This page lists (not exhaustively, and roughly in chronological order) the major non-fiction books about David Lindsay, or significantly commenting on his works.
Lewis's "On Stories" began life as a lecture, "The Kappa Element in Romance", first presented in 1940. Asking what makes pure story compelling, Lewis rejects the idea it's merely because of exciting or suspenseful events, and says that the events of the best stories form a sort of poetry that can be enjoyed even on a second, third or fourth reading, when the elements of surprise and suspense must surely be lost. He calls A Voyage to Arcturus, "perhaps the most remarkable achievement in this kind" (p. 11). The essay was first published in 1947. This collection contains a few other essays and lectures featuring brief mentions of David Lindsay, including "On Science Fiction" (from a talk given in 1955), and "Unreal Estates" (the transcript of a conversation between Lewis, Brian Aldiss and Kinglsey Amis, recorded in 1962).
Collects essays by the three authors.
J B Pick contributes the real meat of the book with the all-too brief (at 30 pages) "A sketch of Lindsay's life as man and writer", and detailed summaries of Lindsay's then-unpublished works, "The unpublished novels: The Violet Apple and The Witch".
Colin Wilson's "Lindsay as novelist and mystic" gets its first airing, being known in later publications as "The Haunted Man".
E H Visiak contributes a series of short articles: "Discovering a genius" (about Visiak's first reading of Lindsay), "Lindsay as I knew him", "The Haunted Woman", "Arcturus and the Christian dogma", "The nature of Lindsay's genius", and "Devil's Tor".
A slightly expanded version of Wilson's essay from The Strange Genius of David Lindsay, coming in at 63 pages.
Recently reissued in paperback, this is the single longest study of David Lindsay out there at the moment, as well as providing the most extensive biography. See the Cambridge University Press website for information and a downloadable extract.

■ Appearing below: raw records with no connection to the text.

Simulation summary

* Ni4ZnAl (space group C2/m), (100) surface, 15.3 Å film: LDA (remark: doubtful: it includes the strain energy of another functional's geometry) specific surface energy 2.6 J m⁻²
* W$_{7}$Mo$_{5}$ (space group C2/m, #12), (100) surface plane, 6.7-Å-thick slab: PET-OMat-S (machine-learned potential) specific surface energy 3.0 J m⁻²
* CsRbBi2S4 (space group C2), (100) surface, 11.8 Å film: mBEEF (remark: doubtful: it includes the strain energy of another functional's geometry) specific surface energy 0.3 J m⁻²
* AuAg$_{4}$ (space group I4/mmm, #139), (001) surface plane, 10.3-Å-thick slab: r2SCAN+SOC (remark: doubtful: it includes the strain energy of another functional's geometry) specific surface energy 1.0 J m⁻²
* Rh2Pd (space group I4/mmm), (100) surface, 8.1 Å film: GGA-PBEsol specific surface energy 2.5 J m⁻²
* Y$_{2}$CS (space group P6$_{3}$/mmc, #194), (11$\bar{2}$0) surface plane, 7.3-Å-thick slab: SevenNet-0 (machine-learned potential) specific surface energy 1.3 J m⁻²
* Y7Pd2Se2 (space group Imm2), (010) surface, 15.2 Å film: GGA-PBEsol specific surface energy 1.5 J m⁻²
* HgPb$_{2}$Br$_{4}$ (space group C2/m, #12), (110) surface plane, 4.2-Å-thick slab: GGA-PBEsol specific surface energy 0.1 J m⁻²
* Sr$_{2}$Au (space group Pnnm, #58), (001) surface plane, 6.7-Å-thick slab: GGA-PBEsol specific surface energy 0.6 J m⁻²
* SrNiGa3 (space group I4mm), (100) surface, 6.4 Å film: PET-OMat-S (machine-learned potential) specific surface energy 0.8 J m⁻²
* W2Mo (space group I4/mmm), (110) surface, 11.1 Å film: r2SCAN+SOC specific surface energy 3.4 J m⁻²
* LaGa$_{2}$Al$_{4}$ (space group Cmmm, #65), (100) surface plane, 6.3-Å-thick slab: TM (remark: doubtful: it includes the strain energy of another functional's geometry) specific surface energy 1.1 J m⁻²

Q: What does r2SCAN meta-GGA give for Ni7Cu5 (P63)?
A: The ρ_calc is 9.27 g/cm3, the E_hull (compound itself excluded from the hull) is 41 meV atom⁻¹, the cohesive energy per atom is 4.30 eV/atom and the N(E_F) is 0.81 per eV per atom.

Task: estimate the r2SCAN meta-GGA result for NaCaScGeO5 (Cmme, No. 67).
Answer: ρ_calc 3.60 g/cm3, E_hull (compound itself excluded from the hull) 60 meV atom⁻¹ and cohesive energy per atom 5.58 eV/atom

Task: estimate the DD-r²SCANH with spin-orbit coupling result for sulvanite-type Cu3VTe4.
Answer: calculated band-gap energy 1.06 eV

Q: What does r²SCAN+rVV10 give for BeF2 (C2/m, No. 12)?
A: The heat of formation is -3.49 eV/atom.
Experiment gives BeF2 (phase not stated) a formation enthalpy of -1014 kJ/mol (298 K).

Nb$_{5}$CN$_{4}$ (R$\bar{3}$m, no. 166) by DFT (PBE) => calculated band gap 0.0 eV
ordered Sn$_{0.25}$Ge$_{0.75}$O$_{2}$ (R$\bar{3}$, no. 148) by PW91 => calculated band gap 1.0 eV
Al$_{2}$GaP$_{3}$ (P3m1, no. 156), biaxial ε$_{∥}$ = -2.4%, (0001) plane by r2SCAN meta-GGA => effective mass of electrons 0.33 m_0
ordered Ge$_{0.375}$Si$_{0.625}$ (Amm2, no. 38), biaxial ε$_{∥}$ = -1%, (100) plane by GFN1-xTB (tight binding) => cell volume per atom 23 A^3/atom
nisbite (nickel diantimonide) by WC => calculated band gap 0.0 eV
ditungsten carbide (P$\bar{3}$1m, no. 162), biaxial ε$_{∥}$ = -1.5%, (0001) plane by r2SCAN meta-GGA => cell parameter a 5.156 Å, lattice parameter c 4.824 Å, density 17.03 g/cm³, average nearest-neighbor distance ⟨d$_{NN}$⟩ 2.091 Å, shortest W–neighbor distance in the first coordination shell 2.085 Å, longest W–neighbour distance in the first coordination sphere 2.110 Å [experiment: unstrained W2C (P-31m): a = 5.19, c = 4.724 Å (neutron powder diffraction); unstrained W2C (hexagonal): density 17.15 g/cm³ (X-ray)]
PbZnTe2 (P-4m2) by PET-MAD-S 1.6+D3(BJ) (machine-learned potential) => lowest optical-branch frequency at the BZ center (negative for an imaginary mode) 27.68 cm^-1
L11 CuNi by revPBE (remark: doubtful) => DOS within ~0.2 eV of E$_{F}$ 0.826 states/eV per atom, spin polarisation of the electronic states near the Fermi level -29.82 %
ordered GeTe$_{0.5}$Se$_{0.5}$, two-dimensional crystal by DFT (PBE) => calculated band gap 0.9 eV
Mg2SeTe (R3m) by MACE-MPA-0 (machine-learned potential) => cell volume per atom 31 A^3/atom
tungsten trioxide (P4/nmm, no. 129), +2.25% uniaxial strain parallel to [001] by PW91 (remark: doubtful) => effective mass of electrons 0.26 m_0 [experiment: unstrained WO3 (P21/c): electron mass 0.9 m_e (298 K, approximate value)]
Mn$_{2}$PCl (R$\bar{3}$m, no. 166), at p = 3 GPa by PET-OMat-S (machine-learned potential) => cell volume per atom 15 A^3/atom
epsilon-tantalum nitride (P$\bar{6}$2m, no. 189), biaxial ε$_{∥}$ = +3%, (0001) plane by DFT (PBEsol) => cell parameter a 5.332 Å, lattice parameter c 2.857 Å, density 13.81 g/cm³, average nearest-neighbor distance ⟨d$_{NN}$⟩ 2.112 Å, shortest N–neighbor distance in the first coordination shell 2.078 Å, longest N–neighbour distance in the first coordination sphere 2.181 Å [experiment: unstrained TaN (ε, hexagonal, P-62m): a = 5.191, c = 2.906 Å, density 13800 kg/m³]
BaI2 (P-3m1) by PET-MAD-S 1.6+D3(BJ) (machine-learned potential) => energy per atom referenced to the Pnma structure 106.4 meV/atom
BiAgAsI (R3m, no. 160) by r2SCAN+D4 => effective mass of electrons 0.25 m_0
alpha-Sn (Fd-3m) by DFT (PBEsol) => DOS within ~0.2 eV of E$_{F}$ 0.067 states/eV per atom, Voigt–Reuss–Hill shear modulus 22.10 GPa, E$_{Hill}$ 56.25 GPa, elastic constant C$_{11}$ 61.85 GPa, elastic constant C$_{12}$ 30.87 GPa, elastic constant C$_{44}$ 28.05 GPa [experiment: C11 69 GPa (semiconducting form), C12 29 GPa (diamond), C44 36.2 GPa (gray tin); Sn (I41/amd): shear modulus 18.4 GPa (cast), Young's modulus 55 GPa (polycrystal, rolled)]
Calculations on Na substituting for Sc in AlB2-type ScB2 (P6/mmm) (1 in 8) with LDA (remark: doubtful: it includes the strain energy of another functional's geometry) yield a substitution energy of 4.3 eV.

After 50 pages or so of biography, Sellin carries out a systematic analysis of the themes in those of Lindsay's works available at the time (The Witch and The Violet Apple are covered separately in a final chapter, as their manuscripts were in the US in the process of being published while Sellin was researching his thesis). His initial sections, "Background, settings and places" and "The human world", prove to be the most interesting, as they cover ground not usually examined by critics of Lindsay's work, who are naturally more drawn to the fantastic elements. Sellin comes up with some interesting points, such as the frequent presence of the theatre (in characters' professions, including actor and playwright) and the theatrical (the séance in Arcturus, the masque in Sphinx) in Lindsay's work. The later chapters, on "The world of Crystalman" and "The Sublime world", going over already well-trodden ground as they do, provide interesting moments, but seem more like a series of separate comments than forming an overall view of Lindsay's work. Sellin has a rather dry, often repetitive style, and a tendency to extrapolate beyond the strict bounds of his material: he psychoanalyses Lindsay's relations with women too freely, considering how little is really known of his inner life, and in a reductive Freudian manner that was surely dated even in the period when Sellin was writing; he also embellishes on Lindsay's ideas beyond Lindsay's own words, without making it explicitly clear where he leaves the source material and begins forming his own conclusions. Nevertheless, it's a valuable book, and worthwhile reading for anyone interested in David Lindsay.
Sellin has written other articles on Lindsay (in French), as can be seen from this entry on the University of Brest's website.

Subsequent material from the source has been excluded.